■ **Required actions**:
(1) According to the message about O_EXEC, which fallback does its writer consider better for most GNU applications?
(2) List every different flag name beginning with "O_" that occurs in the message about O_EXEC, giving each once in order of first appearance.
(3) State whether each of these statements agrees with the message about O_EXEC, answering yes or no and quoting the deciding words: (a) opening a symlink with open ("symlink", O_EXEC|O_NOFOLLOW) still fails; (b) defining O_EXEC to O_RDONLY is likewise not a perfect emulation; (c) the writer excludes the possibility of having missed something.

■ **Passage to read**:
⁂

On 11/05/2012 02:02 PM, Eric Blake wrote:

> Do we really want the ability to open a symlink as an fd
> when using O_EXEC permissions, instead of following the
> symlink into the file that it normally points to?

Opening the symlink with open ("symlink", O_EXEC) should be
OK, since it will follow the symlink.

So I assume you're talking about opening a symlink with
open ("symlink", O_EXEC|O_NOFOLLOW).  This now succeeds,
where it formerly failed as POSIX requires.  So in this
sense, defining O_EXEC to O_PATH has a problem -- it's not a
perfect emulation of O_EXEC.  But the same is true for
defining O_EXEC to O_RDONLY.  So the question is whether
falling back to O_PATH is better, overall, than falling back
to O_RDONLY is.  My impression is that O_PATH is a better
fallback for most GNU applications, but it's quite possible
that I'm missing something.

Another possibility would be to redefine 'open' and/or
'openat' so that they reject any attempt to open a symlink
as an fd, when the user specified O_EXEC and/or O_SEARCH.
I.e., Gnulib defines O_EXEC to some value other than O_PATH,
and implements O_EXEC as O_PATH-with-some-extra-checks.

⁂

■ **Raw data**:
{"compound": "gas-phase electron-impact dissociative ionization CrH + e⁻ → Cr⁺ + H + 2e⁻", "method": "CCSD(T)//ωB97X-D3(BJ)", "remark": "not checked against measurements", "thermochemical threshold energy at 0 K [eV]": 9.00}
{"compound": "dissociative electron attachment to gas-phase SiFClBr2 yielding Br⁻ and SiFClBr", "method": "PBE0-D3(BJ)//ωB97X-D3(BJ)", "remark": "not checked against measurements", "thermochemical threshold energy at 0 K [eV]": 0.64}
{"compound": "the gas-phase ion-pair formation e⁻ + MnMe2 → MnMe⁺ + CH3⁻ + e⁻", "method": "PBE0-D3(BJ)//ωB97X-D3(BJ)", "remark": "not checked against measurements", "thermochemical threshold energy at 0 K [eV]": 9.32}
{"compound": "gas-phase ion-pair formation e⁻ + SiMe2F(NHSiMe3) → SiMe2(NHSiMe3)⁺ + F⁻ + e⁻", "method": "ωB97M-V//ωB97X-D3(BJ)", "remark": "not checked against measurements", "thermochemical threshold energy at 0 K [eV]": 8.96}
{"compound": "the gas-phase ion-pair formation e⁻ + CdI2 → CdI⁺ + I⁻ + e⁻", "method": "r2SCAN-D4//ωB97X-D3(BJ)", "remark": "not checked against measurements", "thermochemical threshold energy at 0 K [eV]": 8.07}
{"compound": "the gas-phase ion-pair formation e⁻ + AlF2I → AlFI⁺ + F⁻ + e⁻", "method": "ωB97M-V//ωB97X-D3(BJ)", "remark": "not checked against measurements", "thermochemical threshold energy at 0 K [eV]": 10.92}
{"compound": "gas-phase dissociative attachment (e + B(CF3)Cl2 → CF3⁻ + BCl2)", "method": "ωB97M-V//ωB97X-D3(BJ)", "remark": "not checked against measurements", "thermochemical threshold energy at 0 K [eV]": 2.58}
{"compound": "gas-phase ion-pair formation e⁻ + Hf(NMe2)3(OMe) → Hf(NMe2)2(OMe)⁺ + NMe2⁻ + e⁻", "method": "B2GP-PLYP-D3(BJ)//ωB97X-D3(BJ)", "remark": "not checked against measurements", "thermochemical threshold energy at 0 K [eV]": 9.08}
{"compound": "the gas-phase ion-pair formation e⁻ + Mo(CO)3 → Mo(CO)2⁻ + CO⁺ + e⁻", "method": "ωB97M-V//ωB97X-D3(BJ)", "remark": "not checked against measurements; unsure, as CCSD(T) disagrees", "thermochemical threshold energy at 0 K [eV]": 15.49}
{"compound": "gas-phase dissociative electron attachment e⁻ + Mo(vinyl)F5 → MoF5 + C2H3⁻", "method": "B2GP-PLYP-D3(BJ)//ωB97X-D3(BJ)", "remark": "not checked against measurements", "thermochemical threshold energy at 0 K [eV]": 0.88}
{"compound": "gas-phase dissociative electron attachment e⁻ + Se(NH2)(NEtMe) → Se(NH2)⁻ + NEtMe", "method": "PBE0-D3(BJ)//ωB97X-D3(BJ)", "remark": "not checked against measurements", "thermochemical threshold energy at 0 K [eV]": 0.57}
{"compound": "electron-attachment-induced fragmentation of vapor-phase TiClBr3 into TiClBr2⁻ and neutral Br", "method": "CCSD(T)//ωB97X-D3(BJ)", "remark": "not checked against measurements; some of this molecule's thresholds have a large triples correction", "thermochemical threshold energy at 0 K [eV]": 1.20}
{"compound": "gas-phase dissociative ionization e⁻ + TeCl(NMe2) → TeCl + NMe2⁺ + 2 e⁻", "method": "r2SCAN-D4//ωB97X-D3(BJ)", "remark": "not checked against measurements; a ground state's spin is unsure; the ion is taken intact, though it has a lower isomer", "thermochemical threshold energy at 0 K [eV]": 10.40}
{"compound": "gas-phase dissociative ionization e⁻ + Cu(OMe) → Cu + OCH3⁺ (rearranged) + 2 e⁻", "method": "r2SCAN-D4//ωB97X-D3(BJ)", "remark": "not checked against measurements", "thermochemical threshold energy at 0 K [eV]": 9.89}
{"compound": "gas-phase dissociative ionization e⁻ + Hf(OtBu)2 → Hf(OtBu) + OtBu⁺ (rearranged) + 2 e⁻", "method": "B2GP-PLYP-D3(BJ)//ωB97X-D3(BJ)", "remark": "not checked against measurements", "thermochemical threshold energy at 0 K [eV]": 11.31}
{"compound": "ionizing collision of an electron with a free CrO2Cl(NH2) molecule producing CrOCl(NH2) + O⁺ + 2e", "method": "B2GP-PLYP-D3(BJ)//ωB97X-D3(BJ)", "remark": "not checked against measurements; the double hybrid and the other functionals disagree; spin-contaminated", "thermochemical threshold energy at 0 K [eV]": 19.80}
{"compound": "gas-phase dissociative electron attachment e⁻ + InH(NEtMe) → In(NEtMe)⁻ + H", "method": "CCSD(T)//ωB97X-D3(BJ)", "remark": "not checked against measurements", "thermochemical threshold energy at 0 K [eV]": 0.90}
{"compound": "the gas-phase dissociative ionization e⁻ + Ru(CO)3(PMe3) → Ru(CO)3 + PMe3⁺ + 2 e⁻", "method": "B2GP-PLYP-D3(BJ)//ωB97X-D3(BJ)", "remark": "not checked against measurements", "thermochemical threshold energy at 0 K [eV]": 10.11}
{"compound": "the gas-phase ion-pair formation e⁻ + Zn(allyl) → Zn⁺ + allyl⁻ + e⁻", "method": "ωB97M-V//ωB97X-D3(BJ)", "remark": "not checked against measurements", "thermochemical threshold energy at 0 K [eV]": 8.98}
{"compound": "the gas-phase dissociative electron attachment e⁻ + HfCl2(OEt) → HfCl(OEt) + Cl⁻", "method": "r2SCAN-D4//ωB97X-D3(BJ)", "remark": "not checked against measurements; the spin-orbit correction may lower a closed shell slightly too much", "thermochemical threshold energy at 0 K [eV]": 1.86}
{"compound": "ionizing collision of an electron with a free AlI3 molecule producing AlI2 + I⁺ + 2e", "method": "CCSD(T)//ωB97X-D3(BJ)", "remark": "not checked against measurements", "thermochemical threshold energy at 0 K [eV]": 13.56}
{"compound": "gas-phase ion-pair formation e⁻ + SnH2(NCMe) → SnH(NCMe)⁺ + H⁻ + e⁻", "system": "NCMe: acetonitrile", "method": "CCSD(T)//ωB97X-D3(BJ)", "remark": "not checked against measurements", "thermochemical threshold energy at 0 K [eV]": 7.86}
{"compound": "dissociative electron attachment to gas-phase SiHFClBr yielding Br⁻ and SiHFCl", "method": "B2GP-PLYP-D3(BJ)//ωB97X-D3(BJ)", "remark": "not checked against measurements", "thermochemical threshold energy at 0 K [eV]": 0.81}
{"compound": "the gas-phase ion-pair formation e⁻ + Cr(CO)5 → Cr(CO)4⁻ + CO⁺ + e⁻", "method": "ωB97M-V//ωB97X-D3(BJ)", "remark": "not checked against measurements", "thermochemical threshold energy at 0 K [eV]": 14.24}
{"compound": "gas-phase electron–SiCl2Br2 collision process yielding the SiClBr2⁺ fragment ion, a neutral Cl atom and 2 free electrons", "method": "CCSD(T)//ωB97X-D3(BJ)", "remark": "not checked against measurements", "thermochemical threshold energy at 0 K [eV]": 12.21}
{"compound": "the gas-phase dissociative electron attachment e⁻ + ZrF2(NMe2)2 → ZrF(NMe2)2 + F⁻", "method": "ωB97M-V//ωB97X-D3(BJ)", "remark": "not checked against measurements", "thermochemical threshold energy at 0 K [eV]": 3.40}
{"compound": "gas-phase dissociative electron attachment e⁻ + C6H5F → Ph + F⁻", "system": "parent molecule: fluorobenzene", "method": "ωB97M-V//ωB97X-D3(BJ)", "remark": "not checked against measurements", "thermochemical threshold energy at 0 K [eV]": 2.18}
{"compound": "dissociative electron attachment to gas-phase WF2Cl yielding F⁻ and WFCl", "method": "B2GP-PLYP-D3(BJ)//ωB97X-D3(BJ)", "remark": "not checked against measurements; a ground state's spin is unsure", "thermochemical threshold energy at 0 K [eV]": 2.11}
{"compound": "formation of the SiHI⁺/I⁻ ion pair in electron collisions with free SiHI2 molecules", "method": "r2SCAN-D4//ωB97X-D3(BJ)", "remark": "not checked against measurements", "thermochemical threshold energy at 0 K [eV]": 7.75}
{"compound": "the gas-phase dissociative ionization e⁻ + La(NH2) → La + NH2⁺ + 2 e⁻", "method": "PBE0-D3(BJ)//ωB97X-D3(BJ)", "remark": "not checked against measurements; an atom's spin-orbit lowering may be too small", "thermochemical threshold energy at 0 K [eV]": 15.03}
{"compound": "ionizing collision of an electron with a free Zr(SiH3)Cl3 molecule producing Zr(SiH3)Cl2 + Cl⁺ + 2e", "method": "B2GP-PLYP-D3(BJ)//ωB97X-D3(BJ)", "remark": "not checked against measurements", "thermochemical threshold energy at 0 K [eV]": 18.08}
{"compound": "gas-phase ion-pair formation e⁻ + Ta(NEtMe)3 → Ta(NEtMe)2⁺ (rearranged) + NEtMe⁻ + e⁻", "method": "ωB97M-V//ωB97X-D3(BJ)", "remark": "not checked against measurements; a ground state's spin is unsure", "thermochemical threshold energy at 0 K [eV]": 8.62}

⁂

■ **Activity answers**:
(1) O_PATH

(2) O_EXEC, O_NOFOLLOW, O_PATH, O_RDONLY, O_SEARCH

(3)
(a) No: "This now succeeds".
(b) Yes: "But the same is true for defining O_EXEC to O_RDONLY."
(c) No: "it's quite possible that I'm missing something".